Shyne-ing Star: Moshe Levi Raps Ultra


From Mexico City, the world's formost Orthodox rapper moved to Jerusalem in 2010, correspondent Karl Vick blogs in Time.com.  For an ultra-orthodox Jew he seems, well, unorthodox. Read on:

Moshe Levi both fits in and doesn’t. Race is only part of it. Israeli Jews come in all shades, from the Falash of Ethiopia to the pinkest German Ashkenazi. When it comes to religious observance, however, skin color generally signals less than attire.

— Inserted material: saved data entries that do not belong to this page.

[RPBE ΔSCF on r²SCAN+rVV10 geometries] clean Co(0001) surface, surface Co atom (bonded to 9 Co, and to Al of the adsorbate; level with the adsorbate-free surface's top heavy atom; one of 3 alike) beside reacted AlEt3 (split into C4H10Al (on Co) and C2H5 (on Co)), θ = 1.19 nm⁻² (remark: its lab check passed, but had no case like this; its calibration, in a metal, may not carry over; other products may be lower; about the mean of a spin-split line): binding energy E_b of the cobalt 2p3/2 level with respect to the Fermi energy after calibration to one experimental line = 778.18 eV
[HSE06 (relaxed in HSE06)] interstitial fluorine in amorphous In₂O₃, at a site where it rests at charge -1 as a fluoride ion, with F bonded to In at 2.23 Å, In at 2.40 Å, In at 2.41 Å, In at 2.58 Å, Fermi level at the conduction band minimum, against ½F2 (remark: a learned potential made the glass; not checked against measurements; one site in one model): E_f (q = -1) = -3.32 eV
[transition-state theory on r²SCAN+rVV10] bare Pt(111), reaction Ru(PhEt)(Et-chd) → Ru(Et-chd)* + PhEt* (Ru(PhEt)(Et-chd) = (1-ethyl-1,4-cyclohexadiene)(ethylbenzene)ruthenium), 1.07 nm² cell, gas at 10 Pa (remark: this method missed its lab check on sticking probabilities; a higher saddle may lie on the way; an upper limit; crowded by its periodic images; its electronic state is in doubt; no saddle was found; the adsorbed molecule has a nearly broken bond): lg(r_net / s⁻¹) per site, competing pathways excluded, T = 150 °C = 4.2, lg(r_net / s⁻¹) per site, competing pathways excluded, T = 250 °C = 4.1, lg(r_net / s⁻¹) per site, competing pathways excluded, T = 350 °C = 4.1, lg(r_net / s⁻¹) per site, competing pathways excluded, T = 450 °C = 4.0
[RPBE//r²SCAN+rVV10] Ge(100)-(2×1), with one H on each dimer atom, etch step (*Ge)2(*GeH)GeF + H2O(g) → (*Ge)(*GeH)GeF(OH) + *GeH (H2O breaking the Ge-Ge back bond), 1.28 nm² cell (remark: not checked against measurements): binding energy of the reactant to the surface (negative if bound) = -0.06 eV, energy of reaction (infinitely separated reactants to product) = 0.78 eV
[harmonic transition-state theory on rev-vdW-DF2] hydrogen loss from adsorbed SiH₂ (SiH₂* → SiH* + H*) on the Ni/Si-terminated NiSi(010) slab with bulk axes b < a < c (remark: this method missed its lab check on barriers; the saddle has no imaginary mode on a rigid slab): log10 of the forward rate coefficient in s⁻¹ at 200 °C = 11.5, log10 of the forward rate coefficient in s⁻¹ at 300 °C = 11.7, log10 of the forward rate coefficient in s⁻¹ at 400 °C = 11.9, 300 °C reverse rate constant per site at unit coverages, log10(k/s⁻¹) = 10.1
[CCSD(T)//ωB97X-D3(BJ)] gas-phase dissociative ionization e⁻ + InMe(vinyl) → InMe + C2H3⁺ + 2 e⁻ (remark: not checked against measurements): thermodynamic threshold energy at 0 K = 10.02 eV
[RPBE//rev-vdW-DF2] CH₃NH₂ adsorbate on the Co/Si-terminated CoSi₂(110) facet (remark: the same calculation in rev-vdW-DF2 missed its lab check on binding energies): adsorption free energy in the harmonic approximation at 200 °C and 10 Pa = 0.63 eV, adsorption free energy in the harmonic approximation at 300 °C and 10 Pa = 0.87 eV, adsorption free energy in the harmonic approximation at 400 °C and 10 Pa = 1.12 eV
[RPBE on rescaled rev-vdW-DF2 geometries] substitutional Ti at a site 2.2 Å below the Nb(110) surface (remark: the same calculation in rev-vdW-DF2 missed its lab check on pure metals): E_sub (Ti replacing Nb, solid Ti and Nb as references) = 0.04 eV, segregation energy relative to the equivalent site 4.6 Å below the surface (negative if this site is favored) = -0.03 eV
[r²SCAN+rVV10] a 3-atom Ir cluster on Si(100)-(2×1), with one H on each dimer atom, lowest form found, including any reaction with the surface (remark: this method missed its lab check; may include a change of the surface itself; it reacts with the surface, and a lower structure may well be missing): average adatom–adatom binding energy per atom of the cluster, isolated-adatom reference (positive = attractive) = 0.63 eV, formation energy per atom with respect to bulk metal = 1.17 eV, E_bind per atom, free-atom reference (positive = stable) = 6.41 eV
[r²SCAN+rVV10] initially bare β-Si3N4(10-10), after replacing 2.3 N per nm² by 3 F each, 1.32 nm² cell (remark: a rebuilt layer, which a real surface needn't reach): initial mean Bader charge of surface Si later bonded to 1 added F = 3.15 e, post-modification mean Bader charge of surface Si bound to 1 added F = 3.24 e, initial mean bond distance to back-bonded N neighbours, intact bonds, for surface Si that takes up 1 added F = 1.727 angstrom, mean bond distance from surface Si carrying 1 added F to its back-bonded N neighbours, intact bonds, after modification = 1.712 angstrom
[r²SCAN] amorphous indium gallium oxide with an atomic In:Ga ratio of 3:1, 12 O atoms (those within 4 Å of the defect) at an O vacancy (charge +2; the missing O was bonded to 2 In and 1 Ga; nearest metals In at 2.1 Å, Ga at 2.4 Å, In at 2.8 Å, In at 3.1 Å and In at 3.5 Å) (remark: not checked against measurements; a learned potential made the glass; includes a lasting rearrangement of the glass; without the cell's charged background, about 0.2 eV higher per unit of positive charge): mean O 1s binding energy shift in the initial-state approximation, relative to the same atoms without the defect = 0.04 eV
[ωB97M-V/SMD//B3LYP-D4] oxidation by aqueous H₂O₂ of the Si-Si bond at a (100)-like SiHF-Si edge site of the H-terminated Si10 cage model of silicon, 3 more waters included explicitly, 1 mol dm⁻³ etchant, oxidation proceeds stepwise (remark: this method missed its lab check): free energy of the pre-reaction complex with respect to the isolated reactants at 25 °C = 24.0 kJ/mol, free energy ΔG of the reaction intermediate referenced to infinitely separated reactants (adduct, 25 °C) = 41.9 kJ/mol, relative Gibbs energy of TS2 at 25 °C (forming Si–O, breaking Si–Si and O–O, 2 H transfers, separated reactants = 0) = 87.9 kJ/mol, relative free energy of the product complex (PC) at 25 °C, with the sum of the isolated reactants set to zero = -474.8 kJ/mol
[r²SCAN+rVV10] a-TiO₂ (4.1 OH/nm²), reaction HfCp2Me2 → Hf(C5H5)2Me* + Me* (HfCp2Me2 = bis(cyclopentadienyl)dimethylhafnium), cell footprint 1.46 nm² (remark: one patch of a glass that a learned potential made): Hf–O separation at the saddle point for the bond that forms = 2.27 angstrom, C–Ti separation at the saddle point for the bond that forms = 2.32 angstrom, d_TS(Hf–C) of the bond cleaved in the reaction = 2.51 angstrom, lower bound on the imaginary frequency of the transition state = 207 cm-1
[LAK on r²SCAN geometries] amorphous In-Ga-Zn oxide (In:Ga:Zn = 1:3:2), Ga atom (bonded to 4 O; 3.25 Å from the defect) at an O vacancy (charge +2; the missing O was bonded to 2 In and 1 Ga; nearest metals Ga at 2.0 Å, Ga at 2.4 Å, In at 2.4 Å, In at 3.0 Å and Ga at 3.0 Å) (remark: such values missed their lab check; a learned potential made the glass; includes a lasting rearrangement of the glass): nuclear quadrupole coupling constant C_Q of ⁷¹Ga = 26.8 MHz
[r²SCAN+rVV10] a single Ru adatom on Cu(111) with Sn in a quarter of its top layer (remark: this method missed its lab check on metal adatoms; functionals disagree on its spin; the added element's arrangement is assumed): adatom adsorption energy E_ads (gas-phase atom as zero, negative if bound) = -3.911 eV
[LDA] charge-compensated La/Ce co-doped polar orthorhombic ZrO₂ (Pca2_1) with La on 12.5% and Ce on 6.25% of cation sites and vacancies on 3.12% of O sites, relaxed lattice parameters and positions (zero stress), one Zr₂₆La₄Ce₂O₆₂ SQS, no configurational averaging (remark: not checked against measurements; the polar phase is strongly distorted): bulk modulus (Voigt–Reuss–Hill average) = 213 GPa, Hill average of the shear modulus, μ_H = 85 GPa
[RPBE] L12 Mg3In (space group Pm-3m) (remark: not checked against measurements): squared intraband plasma frequency in energy units, ħ²ω_p² = 63.3 eV²
[scalar-relativistic PBE0] an isolated pair of neutral Si and Mo atoms, lowest electronic state found, relative to the separate atoms (remark: not checked against measurements): pair interaction energy at an interatomic distance of 1.1 Å = 66.68 eV, pair interaction energy at an interatomic distance of 1.2 Å = 42.33 eV, pair interaction energy at an interatomic distance of 1.3 Å = 26.69 eV, pair interaction energy at an interatomic distance of 1.4 Å = 16.29 eV, pair interaction energy at an interatomic distance of 1.5 Å = 9.555 eV, pair interaction energy at an interatomic distance of 1.6 Å = 5.137 eV
[LAK on r²SCAN geometries] amorphous gallium zinc oxide with an atomic Ga:Zn ratio of 5:1, O atom (bonded to 2 Ga and 1 Zn at 1.81 to 1.94 Å) (the lower in coupling of 2 such), pristine, quenched model 1 (remark: such values missed their lab check; a learned potential made the glass): ¹⁷O quadrupole coupling constant (C_Q) = -4.52 MHz
[HSE06 on r²SCAN geometries] amorphous In-Ga-Zn oxide (In:Ga:Zn = 5:1:6), In atom (bonded to 5 O; 3.96 Å from the defect) at interstitial H (charge +1; as a hydroxyl; nearest metals In at 2.5 Å, In at 2.7 Å, In at 2.7 Å, Zn at 2.8 Å and Zn at 3.0 Å) (remark: such values missed their lab check, which had only other elements; a learned potential made the glass): ¹¹⁵In NQCC (C_Q) = 168 MHz
[r²SCAN] As on Ga's site near the interface of Al2O3 on As-terminated In0.5Ga0.5As(001), 8.4 Å into the In0.5Ga0.5As from interface 2, the lower As-terminated (001) face of In0.5Ga0.5As against Al2O3, at a site bonded to 4 As, Fermi level at the VBM of In0.5Ga0.5As, against grey As and α-Ga (remark: one site in one model; not checked against measurements): E_f (q = +2) = 1.99 eV, E_f (q = +1) = 1.92 eV, E_f (q = 0) = 2.14 eV
[rev-vdW-DF2] Ta(HBr)(NH₂)Br₃* on the N-terminated ε-TaN(101̄1) surface: net charge of the adsorbed species by Bader analysis = -0.74 e, adsorption-induced work function change at a coverage of one adsorbate per 1.12 nm² = -0.23 eV, largest harmonic frequency of the adsorbed species = 3398 cm-1
[HSE06 + Boltzmann transport with a constant mean free path] ZrCu (space group P21/m), r2SCAN structure, axes a < b < c (remark: not checked against measurements; the lattice has imaginary phonons at 295 K in one or more functionals): three-axis-averaged transverse orbital Δρ/ρ(0) at Bℓ = 100 T nm (ℓ the mean free path) = 1.3 %, three-axis-averaged transverse orbital Δρ/ρ(0) at Bℓ = 1000 T nm (ℓ the mean free path) = 34 %, longitudinal Lorentz-force magnetoresistance Δρ/ρ_0 (three-axis mean, B × mean free path = 100 T nm) = 0.49 %, longitudinal Lorentz-force magnetoresistance Δρ/ρ_0 (three-axis mean, B × mean free path = 1000 T nm) = 11 %
[r²SCAN] V_O–2H complex near the interface of a-Al₂O₃ on a-InGaZnO₄, 1.6 Å from interface 2 on the amorphous InGaZnO₄ side (remark: one site in one model; one charge is only metastable; the passivant doesn't stay bonded at the defect; the same calculation in HSE06 missed its lab check): ε(+2/+1) − E_VBM, a-InGaZnO₄ = 3.57 eV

The round felt hat, formal suit and high white stockings Levi sports is the uniform of the Ultra-Orthodox, Jews who dress in the clothes of 18th century Eastern Europe for a reason: They take great efforts to form communities removed from a modern world riven with degradations like television, the internet and, yes, rap music. As a group, they are also the poorest Jews in Israel, families often subsisting on welfare while the husband spends the day studying scripture.
That’s not Levi, who doesn’t actually read Hebrew. “I’m more of a doer than a reader,” he says.
Nor does he follow a particular rabbi, another Ultra-Orthodox norm. “I definitely try not to get into the whole gang affiliation thing,” Levi says.  If on some days he wears a striped suit, other times flat black, it’s because he admires the traditions. He also jets up to Paris for Fashion Week.
“I don’t really have time to figure out their thing. I have my thing.”
His thing is not Zionism, the ideology that brought Israel into existence as a state.  “Absolutely not,” Levi says. “I just said I’m absolutely not into sects or gangs. I love all human beings.”
His thing is music. As Shyne, he has completed two unreleased albums, Gangland and Messiah. Both are rap, but “totally philosophical and sophisticated,” he says. “No misogyny. None of that deranged stuff  I used to be into” a decade or so ago, as a protégé of Sean “P. Diddy” Combs at Bad Boy Entertainment. He was with Combs and his girlfriend at the time, Jennifer Lopez, when the ruckus broke out in the Club New York.  Combs and his bodyguard were also tried but acquitted.
“I don’t even want to be a rapper,” Levi says at one point in the interview. “I don’t listen to that music. I’m a musician. I’d rather be like Bob Marley or Leonard Cohen, one of those guys.”